The second response suggests is that fear is certainly not the primary or main basis of religion. Love is. Love of knowledge, love of being a creative force in the universe, love of competition, love of life, love of the visible ineffable within others. And when we articulate love through righteous action, then we interact with the divine and connect with G-d in the ways we were taught long ago. This love can, it must be said, blend into a different kind of fear, the fear of losing that connection with G-d and our people. We read in the Bible how Ruth became Jewish, announcing to Naomi that “Where you go I will go, and where you stay I will stay. Your people will be my people and your G-d my G-d.” As with Ruth and Naomi, Judaism is highly personal and familial.

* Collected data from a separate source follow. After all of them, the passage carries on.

Hf 5.123 2.921 17.333
Hf 10.175 2.943 17.334
O 5.799 4.882 17.798
O 10.854 4.895 17.829
O 8.337 -0.92 18.223
O 3.358 -0.899 18.342
Zr 2.538 1.063 18.772
Zr 7.686 1.071 18.758
O 5.892 0.124 18.909
Zr 7.631 4.566 18.938
Zr 12.706 4.557 18.924
O 11.416 2.721 19.018
O 6.385 2.77 19.036
O 10.792 -0.001 19.115
O 8.926 2.85 19.147
O 3.859 2.841 19.173
O 8.282 0.46 20.612
O 11.479 4.712 20.611
O 6.319 4.942 20.592
O 2.953 0.54 20.651
O 8.78 4.857 20.73
O 13.943 5.054 20.701
La 5.076 -0.565 20.864
Hf 5.092 3.237 20.869
Hf 10.114 3.155 20.884
Hf 10.154 -0.558 20.988
O 5.883 1.546 21.52
O 10.729 1.378 21.558
O 3.297 2.879 21.954
O 8.339 2.862 22.021
Zr 7.587 4.843 22.482
Zr 12.683 4.838 22.456
Zr 2.513 1.1 22.604
Zr 7.625 1.076 22.602
O 1.249 -0.747 22.738
O 8.904 -0.647 22.822
O 5.729 3.848 22.821
O 10.832 3.77 22.826
O 6.397 -0.761 22.896
O 3.737 -0.626 22.93
O 11.389 1.419 24.283
O 6.334 1.467 24.275
O 8.278 4.245 24.307
O 13.342 4.253 24.297
O 3.817 1.547 24.397
O 8.885 1.526 24.402
Hf 5.08 -0.286 24.499
Hf 10.133 -0.297 24.5
Hf 5.071 3.228 24.639
Hf 10.128 3.225 24.64
O 5.742 5.18 25.16
O 10.762 5.164 25.191
O 3.224 -0.596 25.602
O 8.286 -0.604 25.561
Zr 2.544 1.357 26.099
Zr 7.602 1.365 26.095
Zr 7.608 4.882 26.217
Zr 12.654 4.881 26.207
O 6.317 3.041 26.383
O 11.382 3.031 26.377
O 5.764 0.284 26.454
O 10.815 0.281 26.456
O 8.864 3.143 26.494
O 3.803 3.155 26.485
O 3.241 0.762 27.948
O 8.296 0.753 27.942
O 6.334 5.215 27.898
O 11.397 5.212 27.899
O 8.884 5.34 27.983
O 13.943 5.342 27.972
Hf 5.065 3.504 28.131
Hf 10.129 3.501 28.133
Hf 5.081 -0.268 28.268
Hf 10.142 -0.27 28.269
O 5.723 1.701 28.805
O 10.785 1.7 28.807
O 8.241 3.198 29.156
O 13.303 3.2 29.154
Zr 7.607 5.149 29.694
Zr 12.671 5.149 29.691

Si 1.538 4.44 7.554
Si 4.614 4.44 7.554
Si 7.69 4.44 7.554
Si -3.076 7.104 7.554
Si 0 7.104 7.554
Si 3.076 7.104 7.554
C 0 0 8.178
C -4.614 2.664 8.178
C -1.538 2.664 8.178
C 1.538 2.664 8.178
C 4.614 2.664 8.178
C -6.152 5.328 8.178
C -3.076 5.328 8.178
C 0 5.328 8.178
C 3.076 5.328 8.178
C 6.152 5.328 8.178
C -1.538 7.992 8.178
C 1.538 7.992 8.178
Si 0 0 10.071
Si -4.614 2.664 10.071
Si -1.538 2.664 10.071
Si 1.538 2.664 10.071
Si 4.614 2.664 10.071
Si -6.152 5.328 10.071
Si -3.076 5.328 10.071
Si 0 5.328 10.071
Si 3.076 5.328 10.071
Si 6.152 5.328 10.071
Si -1.538 7.992 10.071
Si 1.538 7.992 10.071
C -3.076 1.776 10.702
C 0 1.776 10.702
C 3.076 1.776 10.702
C -7.69 4.44 10.702
C -4.614 4.44 10.702
C -1.538 4.44 10.702
C 1.538 4.44 10.702
C 4.614 4.44 10.702
C 7.69 4.44 10.702
C -3.076 7.104 10.702
C 0 7.104 10.702
C 3.076 7.104 10.702
H -3.076 1.776 11.772
H 0 1.776 11.772
H 3.076 1.776 11.772
H -7.69 4.44 11.772
H -4.614 4.44 11.772
H -1.538 4.44 11.772
H 1.538 4.44 11.772
H 4.614 4.44 11.772
H 7.69 4.44 11.772
H -3.076 7.104 11.772
H 0 7.104 11.772
H 3.076 7.104 11.772
H -3.076 1.776 15.632
H 0 1.776 15.632
H 3.076 1.776 15.632
H -7.69 4.44 15.632
H -4.614 4.44 15.632
H -1.538 4.44 15.632
H 1.538 4.44 15.632
H 4.614 4.44 15.632
H 7.69 4.44 15.632
H -3.076 7.104 15.632
H 0 7.104 15.632
H 3.076 7.104 15.632
C -3.076 1.776 16.702
C 0 1.776 16.702
C 3.076 1.776 16.702
C -7.69 4.44 16.702
C -4.614 4.44 16.702
C -1.538 4.44 16.702
C 1.538 4.44 16.702
C 4.614 4.44 16.702
C 7.69 4.44 16.702
C -3.076 7.104 16.702
C 0 7.104 16.702
C 3.076 7.104 16.702
Si 0 0 17.333
Si -4.614 2.664 17.333
Si -1.538 2.664 17.333
Si 1.538 2.664 17.333
Si 4.614 2.664 17.333
Si -6.152 5.328 17.333
Si -3.076 5.328 17.333
Si 0 5.328 17.333
Si 3.076 5.328 17.333
Si 6.152 5.328 17.333
Si -1.538 7.992 17.333
Si 1.538 7.992 17.333
C 0 0 19.227
C -4.614 2.664 19.227
C -1.538 2.664 19.227
C 1.538 2.664 19.227
C 4.614 2.664 19.227
C -6.152 5.328 19.227
C -3.076 5.328 19.227
C 0 5.328 19.227
C 3.076 5.328 19.227
C 6.152 5.328 19.227
C -1.538 7.992 19.227
C 1.538 7.992 19.227
Si -3.076 1.776 19.85
Si 0 1.776 19.85
Si 3.076 1.776 19.85
Si -7.69 4.44 19.85
Si -4.614 4.44 19.85
Si -1.538 4.44 19.85
Si 1.538 4.44 19.85
Si 4.614 4.44 19.85
Si 7.69 4.44 19.85
Si -3.076 7.104 19.85
Si 0 7.104 19.85
Si 3.076 7.104 19.85
C -3.076 1.776 21.738
C 0 1.776 21.738
C 3.076 1.776 21.738
C -7.69 4.44 21.738
C -4.614 4.44 21.738
C -1.538 4.44 21.738
C 1.538 4.44 21.738
C 4.614 4.44 21.738
C 7.69 4.44 21.738
C -3.076 7.104 21.738
C 0 7.104 21.738
C 3.076 7.104 21.738
Si -1.538 0.888 22.369
Si 1.538 0.888 22.369
Si -6.152 3.552 22.369
Si -3.076 3.552 22.369
Si 0 3.552 22.369
Si 3.076 3.552 22.369
Si 6.152 3.552 22.369
Si -4.614 6.216 22.369
Si -1.538 6.216 22.369
Si 1.538 6.216 22.369
Si 4.614 6.216 22.369
Si 0 8.88 22.369
C -1.538 0.888 24.262
C 1.538 0.888 24.262
C -6.152 3.552 24.262
C -3.076 3.552 24.262
C 0 3.552 24.262
C 3.076 3.552 24.262
C 6.152 3.552 24.262
C -4.614 6.216 24.262
C -1.538 6.216 24.262
C 1.538 6.216 24.262
C 4.614 6.216 24.262
C 0 8.88 24.262
Si -0.003 1.769 24.933
Si 3.071 1.78 24.885
Si -4.615 4.439 24.879
Si -1.539 4.438 24.893
Si 1.533 4.44 24.915
Si 4.61 4.441 24.909
Si 7.688 4.446 24.915
Si -3.08 7.102 24.873
Si -0.009 7.098 24.889
Si 3.078 7.094 24.884
Si 6.154 7.098 24.906
Si 1.528 9.771 24.897
C -3.099 7.096 26.743
C -0.019 1.764 26.849
C 3.058 1.785 26.762
C -4.624 4.439 26.773
C -1.56 4.435 26.781
C 1.511 4.442 26.834
C 4.588 4.438 26.826
C 7.662 4.446 26.81
C -0.034 7.09 26.772
C 3.071 7.079 26.778
C 6.138 7.093 26.821
C 1.516 9.762 26.773
Si -6.181 5.337 27.348
Si 1.517 7.977 27.331
Si 1.527 2.651 27.441
Si -3.083 5.339 27.365
Si -4.626 7.97 27.392
Si -1.577 7.994 27.367
Si 4.587 7.991 27.36
Si -1.551 2.675 27.45
Si -0.05 5.322 27.453
Si 3.043 5.316 27.46
Si 6.132 5.309 27.466
Si -0.023 10.617 27.564
O 1.535 7.832 28.94
O -4.662 2.719 29.048
O -6.117 5.402 28.975
O -3.119 5.383 29.042
O -4.523 7.959 29.03
O -1.661 7.952 28.995
O 1.601 2.631 29.09
O -1.683 2.75 29.099
O -0.153 5.233 29.099
O 6.021 5.364 29.147
O 3.013 5.301 29.169
N 0.028 10.491 29.246
Mg -4.717 4.559 29.86
Mg 6.06 7.12 29.95
Mg -7.558 6.135 29.982
Mg -3.013 7.094 30.084
Y -0.039 8.369 30.357
Y 4.543 4.218 30.47
Y 1.29 4.321 30.49
Y 2.922 7.419 30.545
Y -1.803 4.426 30.695
Mg -0.807 0.663 30.82
O 2.037 9.24 31.285
O 1.261 6.475 31.49
O -2.031 1.938 31.623
N -3.85 4.247 31.623
O -1.547 6.705 31.56
O -3.989 7.756 31.746
O 0.89 1.52 31.76
O 4.479 6.287 31.756
O 2.881 3.989 31.959
O -0.839 9.7 32.045
O -0.201 4.138 32.267
Mg -4.34 5.853 32.769
Y -3.667 2.516 32.937
Mg -0.618 2.291 33.018
Mg 2.306 2.507 33.048
Y -7.931 4.903 33.034
Y -2.459 8.643 33.01
Y -0.028 6.148 33.162
Mg 3.468 5.271 33.322
O -6.163 6.124 33.382
O 5.194 4.584 34.291
O 0.068 0.898 34.408
O -1.984 2.841 34.473
O 1.874 5.765 34.523
N -1.342 7.621 34.599
O -3.94 5.397 34.717
O 4.614 7.505 35.044
O 2.576 2.988 35.097
N 1.792 9.371 35.314
Mg -3.398 3.724 35.543
Y -6.124 6.027 35.574
Mg 5.657 5.954 35.692
Mg -2.775 6.646 35.661
Y -0.42 9.44 35.72
Mg -0.818 1.917 35.783
Mg 4.301 3.623 35.8
Mg 1.341 4.356 35.946
Y 2.599 7.456 35.961
O 7.401 5.739 36.562
O -4.275 7.344 36.677
O 0.108 3.135 37.022
O 4.701 5.016 37.195
O -3.057 4.132 37.36
O 1.316 5.834 37.366
O -0.915 8.528 37.655
O -6.893 6.22 37.795
N 3.21 7.89 38.239
Y 6.704 4.521 38.395
Mg 1.269 2.411 38.486
Y -1.345 3.829 38.614
Y 3.055 5.552 38.664
Y -4.919 7.183 38.741
Mg -4.263 3.456 38.751
Y 0.05 7.064 38.889
O 2.845 3.403 38.971
Y -6.929 4.399 38.979
O -4.938 5.163 39.811
O -3.396 8.289 39.829
O -1.216 5.556 39.936
O 7.372 5.698 39.98
O -0.002 2.72 40.051
O -2.896 3.175 40.103
O 1.588 5.837 40.333
N 0.721 8.856 40.308
Mg -0.403 10.315 40.959
Mg -1.688 1.983 41.124
Y -3.168 5.008 41.381
Y 0.401 4.345 41.559
Y 1.546 7.389 41.709
Mg -3.302 8.45 41.732
O -0.657 0.569 42.641
O -1.54 3.519 42.655
O -2.901 6.879 42.843
O 5.853 4.644 42.881
O 0.185 6.311 42.938
O 1.638 3.392 43.05
O -4.354 4.564 43.154
O 3.013 7.052 43.207
Y 0.015 2.134 44.093
Y 4.677 5.983 44.15
Y 7.642 4.427 44.205
Y -6.022 3.679 44.297
Mg -1.355 6.321 44.294
Mg -2.888 3.649 44.393
Mg -4.248 6.301 44.36
Mg 1.474 6.214 44.524
Mg 2.843 3.359 44.599
N -4.464 2.606 45.334
O -0.065 0.14 45.431
O 4.516 2.657 45.391
O 3.02 5.197 45.431
O -2.872 5.378 45.433
O -1.469 7.962 45.438
O -1.533 2.709 45.495
O 6.224 5.322 45.54
O 0.008 5.378 45.49
O -5.921 5.484 45.465
O 1.58 7.966 45.46
O 1.497 2.556 45.616
Si 0.019 0.031 47.084
Si -4.557 2.649 47.053
Si 4.618 2.667 47.063
Si -3.019 5.332 47.107
Si 0.01 5.324 47.121
Si -6.093 5.378 47.106
Si -1.504 7.982 47.099
Si 1.548 8 47.108

A periodic stack with two interfaces, and hydrogen caps where the channel is cut (C120H24Mg25N7O64Si120Y25), relaxed in r2SCAN:
385
Lattice="9.2284 5.328 0 -9.2284 5.328 0 0 0 46.6005" pbc="T T T"
Si -1.541 2.658 0.016
Si -6.145 5.337 0.027
Si -4.569 8.001 0.01
Si 3.091 5.295 0.374
C -3.087 1.782 0.612
C 0.01 1.767 0.625
C -4.606 4.422 0.575
C -1.517 4.438 0.602
C 1.541 4.41 0.62
C -6.115 7.105 0.637
C -3.043 7.101 0.612
C 0.03 7.086 0.595
C 3.079 7.1 0.59
C -1.521 9.76 0.614
C 1.546 9.76 0.612
C 4.639 4.436 0.665
Si -3.076 1.782 2.496
Si 0 1.769 2.502
Si -4.603 4.436 2.479
Si -1.538 4.446 2.482
Si 1.529 4.429 2.543
Si -6.144 7.1 2.514
Si -3.068 7.097 2.489
Si -0.001 7.102 2.489
Si 3.077 7.111 2.543
Si -1.532 9.768 2.49
Si 1.531 9.765 2.502
Si 4.625 4.434 2.559
C -1.538 0.888 3.142
C 1.538 0.888 3.142
C -6.152 3.552 3.142
C -3.076 3.552 3.142
C 0 3.552 3.142
C 3.076 3.552 3.142
C 6.152 3.552 3.142
C -4.614 6.216 3.142
C -1.538 6.216 3.142
C 1.538 6.216 3.142
C 4.614 6.216 3.142
C 0 8.88 3.142
Si -1.538 0.888 5.036
Si 1.538 0.888 5.036
Si -6.152 3.552 5.036
Si -3.076 3.552 5.036
Si 0 3.552 5.036
Si 3.076 3.552 5.036
Si 6.152 3.552 5.036
Si -4.614 6.216 5.036
Si -1.538 6.216 5.036
Si 1.538 6.216 5.036
Si 4.614 6.216 5.036
Si 0 8.88 5.036
C -3.076 1.776 5.666
C 0 1.776 5.666
C 3.076 1.776 5.666
C -7.69 4.44 5.666
C -4.614 4.44 5.666
C -1.538 4.44 5.666
C 1.538 4.44 5.666
C 4.614 4.44 5.666
C 7.69 4.44 5.666
C -3.076 7.104 5.666
C 0 7.104 5.666
C 3.076 7.104 5.666
Si -3.076 1.776 7.554
Si 0 1.776 7.554
Si 3.076 1.776 7.554
Si -7.69 4.44 7.554
Si -4.614 4.44 7.554
Si -1.538 4.44 7.554
Si 1.538 4.44 7.554
Si 4.614 4.44 7.554
Si 7.69 4.44 7.554
Si -3.076 7.104 7.554
Si 0 7.104 7.554
Si 3.076 7.104 7.554
C 0 0 8.178
C -4.614 2.664 8.178
C -1.538 2.664 8.178
C 1.538 2.664 8.178
C 4.614 2.664 8.178
C -6.152 5.328 8.178
C -3.076 5.328 8.178
C 0 5.328 8.178
C 3.076 5.328 8.178
C 6.152 5.328 8.178
C -1.538 7.992 8.178
C 1.538 7.992 8.178
Si 0 0 10.071
Si -4.614 2.664 10.071
Si -1.538 2.664 10.071
Si 1.538 2.664 10.071
Si 4.614 2.664 10.071
Si -6.152 5.328 10.071
Si -3.076 5.328 10.071
Si 0 5.328 10.071
Si 3.076 5.328 10.071
Si 6.152 5.328 10.071
Si -1.538 7.992 10.071
Si 1.538 7.992 10.071
C -3.076 1.776 10.702
C 0 1.776 10.702
C 3.076 1.776 10.702
C -7.69 4.44 10.702
C -4.614 4.44 10.702
C -1.538 4.44 10.702
C 1.538 4.44 10.702
C 4.614 4.44 10.702
C 7.69 4.44 10.702
C -3.076 7.104 10.702
C 0 7.104 10.702
C 3.076 7.104 10.702
H -3.076 1.776 11.772
H 0 1.776 11.772
H 3.076 1.776 11.772
H -7.69 4.44 11.772
H -4.614 4.44 11.772
H -1.538 4.44 11.772
H 1.538 4.44 11.772
H 4.614 4.44 11.772
H 7.69 4.44 11.772
H -3.076 7.104 11.772
H 0 7.104 11.772
H 3.076 7.104 11.772
H -3.076 1.776 15.632
H 0 1.776 15.632
H 3.076 1.776 15.632
H -7.69 4.44 15.632
H -4.614 4.44 15.632
H -1.538 4.44 15.632
H 1.538 4.44 15.632
H 4.614 4.44 15.632
H 7.69 4.44 15.632
H -3.076 7.104 15.632
H 0 7.104 15.632
H 3.076 7.104 15.632
C -3.076 1.776 16.702
C 0 1.776 16.702
C 3.076 1.776 16.702
C -7.69 4.44 16.702
C -4.614 4.44 16.702
C -1.538 4.44 16.702
C 1.538 4.44 16.702
C 4.614 4.44 16.702
C 7.69 4.44 16.702
C -3.076 7.104 16.702
C 0 7.104 16.702
C 3.076 7.104 16.702
Si 0 0 17.333
Si -4.614 2.664 17.333
Si -1.538 2.664 17.333
Si 1.538 2.664 17.333
Si 4.614 2.664 17.333

Relaxed surfaces of PdInSn2 (P4/mmm)

Miller indices refer to the conventional cell with roughly a = 4.5 Å, c = 4.5 Å. A slab's termination, or an adsorbate's site, needn't be the most stable one. Unless it was free, the lattice is the bulk crystal's, which may come from another functional.

A (201) slab (14 In, 14 Pd and 28 Sn atoms), relaxed in r2SCAN+rVV10 with the first 20 atoms held:
56
Lattice="4.4966 0 0 0 19.5836 0 0 0 28.3206" pbc="T T F"
Pd 0 1.798 12.163
In 2.248 6.694 12.163
Pd 0 11.59 12.163
In 2.248 16.486 12.163
Sn 2.248 3.73 13.162
Sn 0 8.626 13.162
Sn 2.248 13.522 13.162
Sn 0 18.418 13.162
In 2.248 0.766 14.16
Pd 0 5.662 14.16
In 2.248 10.558 14.16
Pd 0 15.454 14.16
Sn 0 2.698 15.159
Sn 2.248 7.594 15.159
Sn 0 12.489 15.159
Sn 2.248 17.385 15.159
In 2.248 4.629 16.158
Pd 0 9.525 16.158
In 2.248 14.421 16.158
Pd 0 19.317 16.158
In 2.248 18.62 6.356
Sn 2.248 2.47 7.713
Sn 2.248 15.931 7.727
Sn 0 0.095 8.128
In 2.248 8.96 8.19
Sn 0 11.187 8.313
Pd 0 14.748 8.675
Sn 2.248 5.08 9.013
In 2.248 13.17 8.959
Sn 0 7.062 9.086
Pd 0 2.438 9.376
Sn 2.248 18.14 9.658
Pd 0 9.354 10.443
In 2.248 1.332 10.695
Pd 0 16.874 10.679
Sn 2.248 10.76 10.872
Sn 0 4.462 11.213
Sn 0 14.206 11.242
Sn 0 6.873 17.021
Sn 2.248 11.037 17.157
Sn 0 15.666 17.608
In 2.248 19.338 17.67
Pd 0 12.851 18.005
Sn 2.248 2.655 18.32
Pd 0 18.077 18.703
Sn 0 10.183 19.022
In 2.248 8.13 19.354
In 2.248 13.713 19.358
Pd 0 6.45 19.637
Sn 2.248 16.856 19.747
Pd 0 3.408 19.806
Sn 0 0.792 20.087
Sn 2.248 5.088 20.071
Sn 2.248 19.267 21.664
In 2.248 2.713 22.079
Sn 0 5.047 22.166

A (201) slab (7 In, 7 Pd and 14 Sn atoms), relaxed in r2SCAN+rVV10 with the first 12 atoms held:
28
Lattice="4.4966 0 0 0 9.7918 0 0 0 27.322" pbc="T T F"
Sn 0 4.763 11.164
Sn 2.248 9.659 11.164
Pd 0 1.798 12.163
In 2.248 6.694 12.163
Sn 2.248 3.73 13.162
Sn 0 8.626 13.162
In 2.248 0.766 14.16
Pd 0 5.662 14.16
Sn 0 2.698 15.159
Sn 2.248 7.594 15.159
In 2.248 4.629 16.158
Pd 0 9.525 16.158
Sn 2.248 4.754 6.994
In 2.248 0.664 7.454
Sn 0 2.928 7.92
Sn 0 8.407 8.011
Pd 0 5.616 8.534
Sn 2.248 6.872 9.263
Pd 0 0.799 9.635
In 2.248 2.653 10.17
Sn 2.248 0.643 17.332
Pd 0 1.979 18.046
Sn 0 4.679 18.082
In 2.248 7.541 18.155
Sn 0 9.438 19.391
In 2.248 2.923 19.451
Pd 0 6.779 19.57
Sn 2.248 5.643 20.628

A (101) slab (10 In, 10 Pd and 20 Sn atoms), relaxed in r2SCAN+rVV10 with the first 20 atoms held:
40
Lattice="4.4966 0 0 0 12.5116 0 0 0 29.9708" pbc="T T F"
Sn 0 2.919 11.859
Pd 0 6.047 11.859
Sn 0 9.175 11.859
Pd 0 12.303 11.859
Sn 2.248 1.303 13.422
In 2.248 4.431 13.422
Sn 2.248 7.559 13.422
In 2.248 10.687 13.422
Pd 0 2.815 14.985
Sn 0 5.943 14.985
Pd 0 9.071 14.985
Sn 0 12.199 14.985
In 2.248 1.199 16.548
Sn 2.248 4.327 16.548
In 2.248 7.455 16.548
Sn 2.248 10.583 16.548
Sn 0 2.711 18.112
Pd 0 5.839 18.112
Sn 0 8.966 18.112
Pd 0 12.094 18.112
In 2.248 10.468 6.629
Sn 2.248 7.533 7.445
Sn 0 11.862 8.043
Sn 0 5.388 8.116
Sn 2.248 2.982 9.225
Pd 0 7.671 9.535
Pd 0 1.468 9.611
Sn 2.248 9.46 9.641
In 2.248 5.965 10.346
In 2.248 12.4 10.279
In 2.248 0.096 19.6
In 2.248 5.747 19.675
Sn 2.248 8.622 20.282
Pd 0 4.204 20.378
Sn 2.248 2.707 20.722
Sn 0 11.074 20.683
Pd 0 8.804 21.978
Sn 0 6.209 22.185
Sn 2.248 4.469 22.999
In 2.248 8.815 23.471

A (001) slab (8 In, 8 Pd and 16 Sn atoms), relaxed in r2SCAN+rVV10 with the first 20 atoms held:
32
Lattice="6.3592 0 0 0 6.3592 0 0 0 31.7365" pbc="T T F"
Sn 1.59 1.59 11.519
Sn 4.769 1.59 11.519
Sn 1.59 4.769 11.519
Sn 4.769 4.769 11.519
Pd 0 0 13.694
In 3.18 0 13.694
In 0 3.18 13.694
Pd 3.18 3.18 13.694
Sn 1.59 1.59 15.868
Sn 4.769 1.59 15.868
Sn 1.59 4.769 15.868
Sn 4.769 4.769 15.868
Pd 0 0 18.043
In 3.18 0 18.043
In 0 3.18 18.043
Pd 3.18 3.18 18.043
Sn 1.59 1.59 20.217
Sn 4.769 1.59 20.217
Sn 1.59 4.769 20.217
Sn 4.769 4.769 20.217
Sn 4.769 1.59 8.17
Sn 4.769 4.769 8.17
In 2.145 0 8.409
In 1.034 3.18 8.409
Pd 6.271 0 9.881
Pd 3.268 3.18 9.881
Pd 0.088 0 21.856
Pd 3.091 3.18 21.856
In 4.214 0 23.328
In 5.325 3.18 23.328
Sn 1.59 1.59 23.567
Sn 1.59 4.769 23.567

A (102) slab (7 In, 7 Pd and 14 Sn atoms), relaxed in r2SCAN+rVV10 with the first 12 atoms held:
28
Lattice="4.4966 0 0 0 9.9897 0 0 0 27.0648" pbc="T T F"
Sn 0 4.864 11.085
In 2.248 9.859 11.085
Sn 2.248 2.84 12.064
Pd 0 7.835 12.064
Sn 0 0.816 13.043
In 2.248 5.811 13.043
Pd 0 3.787 14.022
Sn 2.248 8.782 14.022
In 2.248 1.763 15.001
Sn 0 6.758 15.001
Sn 2.248 4.734 15.979
Pd 0 9.728 15.979
Sn 0 1.854 6.831
Sn 2.248 9.83 7.454
In 2.248 5.28 7.846
Sn 0 7.998 8.499
Pd 0 3.832 8.602
In 2.248 2.394 9.162
Pd 0 0.631 9.367
Sn 2.248 7.036 10.391
Sn 2.248 9.935 17.452
Sn 0 3.838 17.974
In 2.248 6.964 17.954
Pd 0 1.175 18.456
Pd 0 6.105 19.339
Sn 0 8.721 19.387
In 2.248 2.289 19.49
Sn 2.248 5.053 20.415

In our age, it may sound trite to make such a statement as love is the basis of religion. Perhaps we don’t trust the variety of emotions that can be called love anymore. Regardless, we must face the world squarely today as we have always needed to. Whether we stand before it in fear or love is something we alone can decide. As a Jew I stand with my people and my G-d, from the three million of us who were unified and gathered at Mount Sinai to the millions more of us fragmented and dispersed across the globe today. Whatever science’s high-tech hunches about humanity and the universe, and however much their claims disturb, we continue to choose serving G-d. Neither science nor tabloid culture can undermine religion, in the end. Only we can.